You can learn more about the importance of plant and food diversity here and find heirloom seed and vegetables from Seed Savers: a non-profit that specializes in protecting sustainable agriculture here. A variety of materials that explain the basics of gardening here, a website that explores free and low cost resources for gardeners here, a listing of Texas natives plants here and here, excellent articles about Texas Foraging here, Texas heirloom vegetables here and here, and forum on Texas gardening here.
Ten Texan Native and Heirloom Plants for Sustainability and Homesteading
The Chiltepin is the only wild chili native to the United States and was named the “official native pepper of Texas” in 1997. The Chiltepin or bird pepper is referred to as the “mother of all peppers,” as it is believed to be the oldest ancestor of which many peppers we use today have descended. This hearty plant is a perennial in throughout large parts of Texas and formerly inhabited an area that ranged from Southeast Mexico through the Southwestern parts of the United States and throughout all of Texas. The Chiltepin was saved from extinction by cultural stewards, sustainable gardening groups, and seed savers and are now only protected in three national parks. Despite the vast amount of progress made, there are only 15 known localities in the U.S. that serve as natural habitats for these plants today. One reason many gardeners fail when growing these peppers is that they can take up to two weeks to germinate and in my personal experience need to “stay wet” during this period. Despite this, you can grow your Chiltepines with minimal effort although it may act as an annual in the northernmost parts of the state.
2. Passion Flower Vine
The Purple Passion flower (Passiflora incarnata L.) is a flower that depending on the species produces edible fruit and is widely distributed in the Southeast parts of the United States especially from Florida to the Eastern and Central area in Texas. The Yellow Passion Flower (P. lutea) is another Texas native with a small yellow-flower, whose natural range extends from southeastern Pennsylvania to West Texas but can grow well across the state. The purple Passion flower fruits are ideal for human consumption while the yellow passion flowers feed pollinators.
Sunflowers are incredibly easy to grow as long as you have an area that gets full sun. These hard working plants attract pollinators that will increase yields across your garden and also provide food for wildlife and human consumption. In addition to this, the sturdy stalk is useful for the Three Sisters gardening method. This approach calls for sunflowers or corn grown next to beans which travel up the stems. The ground cover plants like pumpkin or squash cover the ground below creating a kind of living mulch that controls for weeds. In addition to this, Sunflower oil is also a useful and healthy substitute for traditional cooking oils and can be cut and used for floral arrangements.

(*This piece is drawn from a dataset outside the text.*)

Computed values

At the DFT (PBE) level, Fe3AsO7 (R3m) (spins alternating (0001) planes) (remark: doubtful) shows an energy relative to the ferromagnetically initialized state of -351.8 meV per Fe atom.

The Dewberry or wild Black Berry is one of my favorite native plants from Texas because of its usefulness as well as its low cost. In fact, all of the Dewberry plants I have growing in my garden are just cuttings from plants I found in the wild or parks. Moreover, while expensive hybrid blackberry bushes I had invested in failed to thrive, The Dewberries flourished. The Dewberry is sweeter than Blackberries you find at the grocery store and can be eaten off the vine, in deserts, or jellies. The Southern Dewberry grows naturally across the state and consists of many similar species that have been hybridized naturally which makes identification somewhat difficult. Luckily, they are all edible and maintain their sweetness and usefulness across the species.
5. Prickly Pear Cactus
The prickly pear cactus the official state plant of Texas and consists of hundreds of varieties of cactuses that span across the western half of the United States. The two most common edible species in the Lone Star State are – the Texas Prickly pear, whose range spans Louisiana to Oklahoma and the Cowtongue Prickly Pear, which is native only to Texas. The deep red fruit that adorns the prickly pear is referred to as tuna. Like the pads of the cactus, the tuna is edible although it is important first to burn off barbed spines that cover the plant. These plants grow in both humid and arid environments and are easily grown from cuttings and somewhat difficult to propagate from seed.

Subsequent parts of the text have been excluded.